Basis of injunctions

At the very core of injunctive relief is a recognition that money damages can't solve every problem. An injunction may be permanent or it may be temporary. A temporary injunction (or preliminary injunction) is a provisional remedy granted to restrain activity on a temporary basis until the court can make a final decision after trial. It is usually necessary to prove the high likelihood of success upon the merits of one's case and a likelihood of irreparable harm in the absence of a preliminary injunction before such an injunction may be granted; otherwise the party may have to wait for trial to obtain a permanent injunction.

Temporary restraints

In United States law, a temporary restraining order (or TRO) may be issued on a short-term basis until the court decides whether to issue a preliminary injunction. Thus, the relationship between a TRO and a preliminary injunction is the same as the relationship between a preliminary injunction and a permanent injunction. In some cases a TRO may be granted ex parte, i.e. without informing the party to whom the TRO is directed in advance. Usually such ex parte orders are of a short term and are to prevent one's adversary from having notice of one's intentions. Such notice may allow the eventual object of the application for an injunction from doing something that would make the court's granting of an injunction fruitless, such as wasting or hiding assets as often occurs in dissolution of marriage or in the disclosing of a trade secret that had been the subject of a non-disclosure agreement.

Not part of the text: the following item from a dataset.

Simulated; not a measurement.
{"formula": "MgGa2Te4", "space_group": "R-3m", "property": "one free layer's structure and bands, and the energy to peel it off the crystal", "method": {"name": "r²SCAN+rVV10, with HSE06 for the gap that is marked so", "program": "dft", "known_error": "In our tests its exfoliation energies lay within the wide scatter of measurements for three crystals and 35% under the one measurement for a fourth, the gaps of 11 monolayers were on average a fifth narrower than tunnelling spectra give on a substrate (which itself narrows them), and the ionisation energies of three dichalcogenides were within 0.15 eV of the usual values on a substrate, so that with the narrow gaps their affinities came out 0.4 to 0.6 eV too large, while wide-gap BN's ionisation energy was 1.5 eV too small. Those tests were all without HSE06."}, "notes": ["The layer's other figures leave out spin–orbit coupling.", "The shortest contact between the crystal's layers is Te–Te.", "The layer was relaxed with about 14 Å of vacuum between its images, keeping its symmetry, and wasn't tested for distortions or unstable vibrations. Its cell is converged to about 0.3% by its stress, with any steps made between relaxations in fixed cells.", "The space group and the ground state are the bulk crystal's, as are the sizes of the errors in the later notes, though their warnings about the method hold for the layer too.", "The remaining notes are on the crystal's structure and ground state.", "With spin–orbit coupling a gap in r²SCAN+rVV10 is usually too narrow, so it needn't be nearer the real one than the gap without."], "caution": "Some of these results are doubtful; see the notes after them.", "values": {"exfoliation_energy_meV_per_Å2": 15.1, "exfoliation_energy_meV_per_atom": 33, "exfoliation_energy_from_a_better_stacking_meV_per_Å2": 15.4, "layer_band_gap_eV": 0.51, "layer_gap_is_direct": null, "layer_least_direct_gap_eV": 0.52, "layer_least_direct_gap_at": "Γ", "layer_band_gap_hse06_eV": 0.87, "layer_band_gap_with_spin_orbit_eV": 0.27, "layer_ionisation_energy_eV": 4.67, "layer_electron_affinity_eV": 4.16, "layer_magnetic_order": "none", "layer_thickness_between_outermost_nuclei_Å": 10.47, "layer_strain_when_freed_percent": 0.0, "layer_spacing_in_the_crystal_Å": 13.95, "shortest_contact_between_layers_Å": 4.25}, "structure": {"free_layer": {"layer_group_in_its_standard_setting": "p-3m1", "cell": {"a": 4.217, "b": 4.217, "gamma": 120.0}, "columns": ["element", "x", "y", "height_Å"], "atoms": [["Mg", 0.0, 0.0, 0.0], ["Ga", 0.3333, 0.6667, -4.052], ["Ga", 0.6667, 0.3333, 4.052], ["Te", 0.0, 0.0, -5.235], ["Te", 0.3333, 0.6667, -1.526], ["Te", 0.6667, 0.3333, 1.526], ["Te", 0.0, 0.0, 5.235]], "relaxed_in": "r²SCAN+rVV10"}, "bulk_crystal": {"cell": {"a": 4.217, "c": 41.854}, "sites": [["Mg", "3a", 0, 0, 0], ["Ga", "6c", 0, 0, 0.2365], ["Te", "6c", 0, 0, 0.1251], ["Te", "6c", 0, 0, 0.2969]], "relaxed_in": "r²SCAN+rVV10", "starting_structure": "a guess, made by putting other elements into a known structure and scaling its cell"}}, "ground_state": {"method": "r²SCAN+rVV10", "program": "dft", "energy_above_hull_meV_per_atom": 27, "magnetic_order": "none"}, "notes_on_the_results": {"notes": ["By an estimate from runs of rigid layers, the crystal would gain 0.3 meV/Å² by sliding its layers to another stacking.", "The layer's gap comes out indirect, with its valence top at a point 0.2 of the way from Γ to M and its conduction bottom at Γ, but by under 0.1 eV, too little for the method to settle.", "In HSE06, by the DFT code, at the same positions and without spin–orbit coupling, the layer's gap is 0.87 eV, direct or nearly so. The crystal's gap in HSE06 is 0.63 eV.", "In the DFT code's r²SCAN+rVV10, the layer's gap is 0.27 eV with spin–orbit coupling and 0.51 eV without. The gaps alone don't show whether it has inverted the bands.", "The remaining notes are on the crystal's structure and ground state.", "The crystal lies 27 meV per atom above another structure of this formula, one built by analogy with a form of ZnGa₂Te₄, in space group I-4.", "In r²SCAN+rVV10, a gap as narrow as this crystal's is often half the real one, or less."]}, "run_times": {"this_property": ["r²SCAN+rVV10 single point, 6 runs (7 atoms): from 5 s (36 k-points, cell with vacuum) to 13 s (192 k-points) on 4 vCPUs (AMD EPYC), summing to 59 s.", "r²SCAN+rVV10 single point (7 atoms, 192 k-points): 7 s on 16 vCPUs (AMD EPYC).", "r²SCAN+rVV10 relaxation in a fixed cell, 2 runs (7 atoms, 64 k-points, cell with vacuum): 9 s (2 steps) and 11 s (4 steps) on 4 vCPUs (AMD EPYC).", "r²SCAN+rVV10 single point with band energies, 2 runs (7 atoms, 64 k-points, bands at 72 k-points, cell with vacuum): 7 to 9 s each on 16 vCPUs (AMD EPYC).", "r²SCAN+rVV10 single point with band energies, 10 runs (7 atoms, 64 k-points, cell with vacuum): from 9 s (bands at 12 k-points) to 12 s (bands at 20 k-points) on 4 vCPUs (AMD EPYC), summing to 1.8 min.", "HSE06 single point with band energies, 3 runs (7 atoms): from 23 s (100 k-points, bands at 2 k-points) to 38 s (100 k-points, bands at 3 k-points) on 16 vCPUs (AMD EPYC), summing to 88 s.", "r²SCAN+rVV10+SOC single point with band energies, 2 runs (7 atoms, 36 k-points, cell with vacuum): 6 s (with a search for the band edges over many further k-points) and 7 s (bands at 11 k-points) on 16 vCPUs (AMD EPYC).", "Together these used 45 vCPU-minutes."]}}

Rationale behind injunctions

This injunctive power to restore the status quo ante; that is, to make whole again someone whose rights have been violated, is essential to the concept of fairness (equity). For example, money damages would be of scant benefit to a land owner who wished simply to prevent someone from repeatedly trespassing on his land. The ability of the landowner to use the courts to sue the trespasser for injunctive relief is often the only practical way to end the trespass (the government may or may not bring criminal trespass charges at the landowner's urging; the civil power is in the landowner's own hands). Once the order is secured, the trespasser violates it at his own peril, risking fines and imprisonment for contempt of court.

Courts may also issue mandatory injunctions, also called mandatory orders, i.e. equitable relief to compel a person to do a specific act or acts or follow a course of conduct; though in some jurisdictions courts will not issue mandatory orders that require judicial oversight to insure compliance with the judge's order.

Injunctions in U.S. labor law context

After the United States government successfully used an injunction to outlaw the Pullman boycott in 1894, employers found that they could obtain federal court injunctions to ban strikes and organizing activities of all kinds by unions. These injunctions were often extremely broad; one injunction issued by a federal court in the 1920s effectively barred the United Mine Workers of America from talking to workers who had signed yellow dog contracts with their employers.

Unable to limit what they called "government by injunction" in the courts, labor and its allies persuaded the United States Congress in 1932 to pass the Norris-LaGuardia Act, which imposed so many procedural and substantive limits on the federal courts' power to issue injunctions as to effectively prohibit all federal court injunctions in cases arising out of labor disputes. A number of states followed suit and enacted "Little Norris-LaGuardia Acts" that imposed similar limitations on state courts' powers. The courts have since recognized a limited exception to the Norris-LaGuardia Act's strict limitations in those cases in which a party seeks injunctive relief to enforce the grievance arbitration provisions of a collective bargaining agreement.